India's ruling Hindu nationalists suffered a shock defeat yesterday in the world's largest election as the Gandhi dynasty Congress party surged back to power after a campaign appealing to the rural poor.
Prime Minister Atal Behari Vajpayee resigned to President Abdul Kalam, who asked him to remain as caretaker premier until a new government is formed.
"We accept the people's mandate with all politeness," said Venkaiah Naidu, president of Vajpayee's Bharatiya Janata Party (BJP), which had been confident of securing a new term in the early election.
The Congress party, led by Sonia Gandhi, the Italian-born heir to India's most famous political dynasty, said it will ask Kalam, the ceremonial head of state, to let it form a new government.

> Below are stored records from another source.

Formula  Space group  Case  Functional  Remark  Result  expt.
GaNbF8  Cmmm  -  r²SCAN+D3(BJ)  doubtful  hole effective mass (harmonic mean over directions) 4.096 m0  -
C3H9ClSn  P21/m  at 2 GPa  mBJ  doubtful  hole effective mass (harmonic mean over directions) 3.485 m0  -
WTe2  #187  -  r²SCAN+rVV10  doubtful: two programs disagree under rev-vdW-DF2  hole effective mass (harmonic mean over directions) 1.427 m0  -
Bi3AsS3Te3  #6  -  rev-vdW-DF2  doubtful: the gap is so narrow that the bands may be inverted  hole effective mass (harmonic mean over directions) 0.188 m0  -
La2SnI2  #166  -  optPBE-vdW  -  hole effective mass (harmonic mean over directions) 0.751 m0; G_Hill 10.99 GPa; modulus of elasticity (Hill average) 27.77 GPa; C11 47.31 GPa; C12 13.99 GPa  -
wolframite InTaO4  #13  uniaxial [100] strain of -3%  vdW-DF2  doubtful  hole effective mass (harmonic mean over directions) 2.272 m0  -
CsSrCaO6Cl  R3  -  r2SCAN meta-GGA  doubtful  hole effective mass (harmonic mean over directions) 4.650 m0  -
InTeO3H  P-1  -  r2SCAN meta-GGA  -  hole effective mass (harmonic mean over directions) 1.374 m0; median energy of optical transitions 6.899 eV  -
HfSn4S8Se2  #12  -  r²SCAN+D3(BJ)  -  hole effective mass (harmonic mean over directions) 0.486 m0  -
MgSc2S4  #166  shear strain of +3.6% between the [11-20] and [1-100] directions  rev-vdW-DF2  -  hole effective mass (harmonic mean over directions) 1.785 m0; strain energy 1.374 meV atom⁻¹; τ_shear 0.519 GPa  -
Cs2HI  #127  under biaxial strain of +1% in the (001) plane  MS2  -  hole effective mass (harmonic mean over directions) 3.777 m0; strain energy 0.527 meV atom⁻¹; avg. in-plane stress (+ = tension) 0.210 GPa  -
CsNaZnS2  #15  +3% axial strain along [100] at fixed cross-section  DFT (PBEsol)  -  hole effective mass (harmonic mean over directions) 0.798 m0; strain energy 2.166 meV atom⁻¹; uniaxial stress (+ tensile, − compressive) 1.058 GPa  -
B2PAs  #160  under biaxial strain of +2.4% in the (10-10) plane  GFN1-xTB (tight binding)  -  hole effective mass (harmonic mean over directions) 0.223 m0; strain energy 16.48 meV atom⁻¹; avg. in-plane stress (+ = tension) 8.419 GPa  -
K2MnBr4  #139  -  DFT (PBEsol)  not the ground state  hole effective mass (harmonic mean over directions) 0.455 m0; G_Hill 8.11 GPa; modulus of elasticity (Hill average) 21.45 GPa; C11 37.57 GPa; C12 8.87 GPa; C13 12.98 GPa  -
LiAgGaBO4  #82  -  r2SCAN meta-GGA  -  hole effective mass (harmonic mean over directions) 1.484 m0  -
LiAlS2  #166  -  PBEsol+U  doubtful  hole effective mass (harmonic mean over directions) 0.762 m0  -
Rb5RhSeO2  #123  -  BEEF-vdW  doubtful  hole effective mass (harmonic mean over directions) 4.095 m0  -
CuAg3Hg2Si2S8  #1  at p = 1.5 GPa  r2SCAN meta-GGA  -  hole effective mass (harmonic mean over directions) 0.681 m0  -
RbFeO6I  P312  -  SCAN  doubtful  hole effective mass (harmonic mean over directions) 3.615 m0  -
Ga2Te5  I4/m  +3% uniaxial strain along [100]  MS-PBEl  doubtful  hole effective mass (harmonic mean over directions) 0.430 m0  -
CsCu2P  #141  at p = 2 GPa  GLLB-SC  doubtful  hole effective mass (harmonic mean over directions) 0.861 m0  -
Ba2MgHgO4  P2/m  -  r2SCAN meta-GGA  doubtful  hole effective mass (harmonic mean over directions) 1.403 m0  -
CaTiGe2O7  #5  -  r2SCAN meta-GGA  -  hole effective mass (harmonic mean over directions) 2.083 m0  -
In2PbMo2O8  #166  -  AM05  -  hole effective mass (harmonic mean over directions) 1.377 m0  -
Nb2Br7Cl  #8  -  r2SCAN meta-GGA  doubtful  hole effective mass (harmonic mean over directions) 4.516 m0  -
InAlN2  C2/m  -  r2SCAN meta-GGA  -  hole effective mass (harmonic mean over directions) 0.589 m0  -
CH6N4O4  #14  at p = 8 GPa  r²SCAN+D4  -  hole effective mass (harmonic mean over directions) 2.138 m0  -
Sn2SeTe  #31  uniaxial [100] strain of +2.4%  r2SCAN meta-GGA  -  hole effective mass (harmonic mean over directions) 0.196 m0  -
MgCdZnSe3  P63mc  at 1.5 GPa  r2SCAN meta-GGA  -  hole effective mass (harmonic mean over directions) 0.514 m0; median energy of optical transitions 6.076 eV  -
CSe2  #136  -  SOGGA  doubtful  hole effective mass (harmonic mean over directions) 0.967 m0  -
B1 ZnO  -  uniaxial [111] strain of -0.5%  r2SCAN meta-GGA  doubtful  hole effective mass (harmonic mean over directions) 0.779 m0  unstrained ZnO (P63mc): hole mass 0.59 m_e (overall value)
CdHgSi2P4  #82  -  SOGGA11  -  hole effective mass (harmonic mean over directions) 0.243 m0  -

Formula  Symmetry  System  Functional  Remark  Result  measured
ordered Hf$_{0.5}$Zr$_{0.5}$O$_{2}$  Pc  Mg$_{\mathrm{Hf}}$-Ga$_{\mathrm{Hf}}$ associate, ordered mixed crystal  r²SCAN  the host may rearrange around Ga_Hf–Mg_Hf(-1)  (1-/3-) CTL above the VBM 0.64 eV  -
beta-Mn$_{3}$Al$_{9}$Si  -  (10-10) facet, 2 Al termination above 2 Al and Mn  r²SCAN  -  specific surface energy 1.4 J m⁻²  -
CdAl$_{4}$As$_{4}$Se  R3m  point defect Sm$_{\mathrm{Cd}}$, under the most favorable growth conditions for the defect  r²SCAN with HSE06 band edges  further charges may be stable  energy of formation for net charge +1 with the electron chemical potential at the VBM 0.55 eV; energy of formation for net charge 0 with the electron chemical potential at the VBM 2.65 eV; energy of formation for net charge -1 with the electron chemical potential at the VBM 4.65 eV  -
Sr$_{3}$SbBO$_{3}$  P6$_{3}$/mmc  point defect V$_{\mathrm{Sb}}$  r²SCAN with HSE06 band edges  -  (2+/1+) CTL above the VBM 0.83 eV; (2+/1+) CTL below the CBM 2.10 eV; (1+/0) CTL above the VBM 2.41 eV; (1+/0) CTL below the CBM 0.52 eV; (0/1-) CTL above the VBM 2.77 eV; (0/1-) CTL below the CBM 0.15 eV  -
Si2N2O  Cmc21  C on N's site next to P on Si's site  HSE  -  metastable (0/1-) CTL above the VBM 6.35 eV; metastable (0/1-) CTL below the CBM 0.25 eV; metastable (1-/2-) CTL above the VBM 5.00 eV; metastable (1-/2-) CTL below the CBM 1.61 eV  -
ordered CdTe$_{0.25}$Se$_{0.75}$  P-43m  point defect Se$_{\mathrm{i}}$, under the most favorable growth conditions for the defect  r²SCAN+rVV10 with HSE06 band edges  -  energy of formation for net charge +3 with the electron chemical potential at the VBM 2.23 eV; energy of formation for net charge +2 with the electron chemical potential at the VBM 1.37 eV; energy of formation for net charge +1 with the electron chemical potential at the VBM 1.45 eV; energy of formation for net charge 0 with the electron chemical potential at the VBM 1.65 eV; energy of formation for net charge -1 with the electron chemical potential at the VBM 3.90 eV  -
Sr4Hf3O10  I4/mmm  (001) surface, ending in O over Sr  r²SCAN  -  energy of the lowest unoccupied surface state below the CBM 0.34 eV; directionally averaged tensile surface stress 1.5 N/m  -
Rh3Se8  R-3  (02-21) surface, ending in 3 Se over Se  r²SCAN  -  directionally averaged tensile surface stress 1.6 N/m  -
Cu$_{2}$CdGeTe$_{2}$Se$_{2}$  Fmm2  point defect V$_{\mathrm{Cu}}$  HSE  -  (0/1-) CTL above the VBM 0.03 eV; (0/1-) CTL below the CBM 0.58 eV  -
ZnHfN$_{2}$  I4$_{1}$/amd  (100) facet, ZnHfN$_{2}$ termination above ZnHfN$_{2}$  r²SCAN  -  outward relaxation of surface Zn atoms relative to the slab center -0.08 Å; outward relaxation of surface Hf atoms relative to the slab center -0.12 Å; outward relaxation of surface N atoms relative to the slab center -0.02 Å  -
Ba$_{6}$NiCu  P-31c  Ba diffusion via vacancies, path: the easiest  r²SCAN on a learned potential's paths  -  diffusion energy barrier 0.39 eV  -
HgGa$_{4}$P$_{4}$Se  R3m  (0001) facet, a half-occupied layer of Hg termination above Se, from the bulk band edges  r²SCAN  -  valence band maximum below the vacuum level 4.9 eV  -
MnIr$_{3}$Al$_{4}$  Pmmm  (010) facet, MnIrAl$_{2}$ termination above Ir$_{2}$Al$_{2}$  r²SCAN  -  work function Φ 4.7 eV  -
stannite Cu$_{2}$ZnSnSe$_{4}$  -  point defect Al$_{\mathrm{Sn}}$  r²SCAN with HSE06 band edges  -  (0/1-) CTL above the VBM 0.05 eV; (0/1-) CTL below the CBM 0.56 eV  -
m-HfO$_{2}$  -  Sr$_{\mathrm{Hf}}$-Lu$_{\mathrm{Hf}}$ associate  PBE0  -  E$_{bind}$ (positive means attraction) for Lu$_{\mathrm{Hf}}^{1-}$ + Sr$_{\mathrm{Hf}}^{2-}$ → (Lu$_{\mathrm{Hf}}$–Sr$_{\mathrm{Hf}}$)$^{3-}$ -0.37 eV  -
Ca2Pd2Si  Fdd2  (100) surface, ending in Si over Ca  r²SCAN  -  work function Φ 3.6 eV  -
SrMg$_{2}$Sb$_{2}$  P-3m1  -  r²SCAN+rVV10 with HSE06 band edges  -  p-type limit of E$_{F}$ − E$_{V}$ -0.28 eV; n-type Fermi-level limit below the conduction band edge -0.35 eV  -
15R-ZnS  -  (01-12) facet, a half-occupied layer of S termination above Zn, S, Zn and S, from the bulk band edges  r²SCAN  -  CBM depth below vacuum 3.8 eV  ZnS (phase not stated): electron affinity = 3.9 eV (300 K)
AgAsSeO6  P312  (10-10) surface, ending in Se over 2 O, from the bulk band edges  HSE  -  CBM depth below vacuum 5.4 eV  -
ScNbO$_{4}$  Pnc2  vanadium atom occupying a Sc lattice site  r²SCAN with HSE06 band edges  -  no-phonon line energy for electron trapping by the defect in charge state +2 2.54 eV; lattice reorganization energy λ (e⁻ capture, initial q = +2) 0.88 eV; mean energy of the phonons coupled to electron capture by a center of charge +2 75 meV; lower bound on the Huang–Rhys factor S for electron capture in charge state +2 11.7; classical electron capture barrier for charge state +2 0.78 eV; peak photon energy emitted if electron capture by the +2 charge state is radiative 1.66 eV  -
Al9Ir3Gd2 (100)  Cmcm, #63  top layer GdIrAl2, then Al  r²SCAN  -  on-site magnetic moment μ of the outermost Gd atoms 7.15 μB  -
SbPS$_{4}$  P-1  point defect Te$_{\mathrm{Sb}}$, 2i Wyckoff site with reduced coordinates (0.14, 0.98, 0.34)  r²SCAN+rVV10 with HSE06 band edges  -  emission linewidth at 300 K for electron capture by the 0 charge state 0.47 eV  -
ordered Sr$_{2}$Mg$_{0.5}$Zn$_{0.5}$  P4/mmm  (100) facet, Sr$_{2}$Zn termination above Sr$_{2}$Mg  r²SCAN  -  work function Φ 2.8 eV  -
Hf$_{2}$(CN$_{2}$)N$_{2}$  P-3m1  point defect N$_{\mathrm{i}}$  r²SCAN with HSE06 band edges  further charges may be stable  (1-/2-) CTL above the VBM 2.09 eV; (1-/2-) CTL below the CBM 1.45 eV; (2-/3-) CTL above the VBM 2.54 eV; (2-/3-) CTL below the CBM 1.00 eV  -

Congress, which left power in 1996 after ruling India for 45 years, was to meet late yesterday to decide on its choice for prime minister with many pushing for Gandhi, the 57-year-old widow of slain former premier Rajiv Gandhi.
"All the workers want it, party officials want it. Now she will have to decide whether she wants to be the prime minister," Patel said.
The Hindu nationalists systematically denounced Gandhi during the campaign, saying she was still a foreigner even if she only ever appears in Indian dress and speaks in fluent, if accented, Hindi.
With 465 of the 543 seats declared by the Election Commission, Congress and its allies had won 190 seats compared with 164 for Vajpayee's Bharatiya Janata Party (BJP) and its partners.
The balance will be held largely by populist regional parties whose support will be crucial for a stable government.
The BJP, which has led coalitions since 1998 as the first avowedly Hindu party to rule secular India, called the election five months ahead of schedule to capitalize on 79-year-old Vajpayee's popularity and booming economic growth.
But Congress turned the BJP's "India Shining" re-election slogan on its head, portraying the BJP's slick campaign which included mobile telephone messages to voters as out of touch with millions of rural poor who lack proper electricity and water.
"The economic policies of BJP, which did achieve many things they had set out to achieve, alienated much of the electorate which are much too poor and marginalized to benefit from them," said political analyst Pran Chopra.
"It has cost it the support of a very large section of the population. The sympathy and concern for the hardships of the poor were not reflected in the BJP's policies," he said.
The Bombay Stock Exchange rose 0.77 percent yesterday on hopes of a stable government, recovering from a sharp fall in early trade on fears of a hung parliament, dealers said.
Investors had been largely supportive of Vajpayee, who had pushed free-market reforms in Asia's third biggest economy, or a hung parliament.
Congress has promised to continue privatization but with a "human face." The party has socialist roots and promoted a state-run economy for decades but launched India's liberalization drive in 1991.
India's historic rival Pakistan expressed hope that the new government will proceed with a dialogue between the two countries initiated last year by Vajpayee, who declared he was on his last bid to make peace in South Asia.
Congress spokesman Anand Sharma told reporters the party "is committed to working towards creating lasting peace in the region."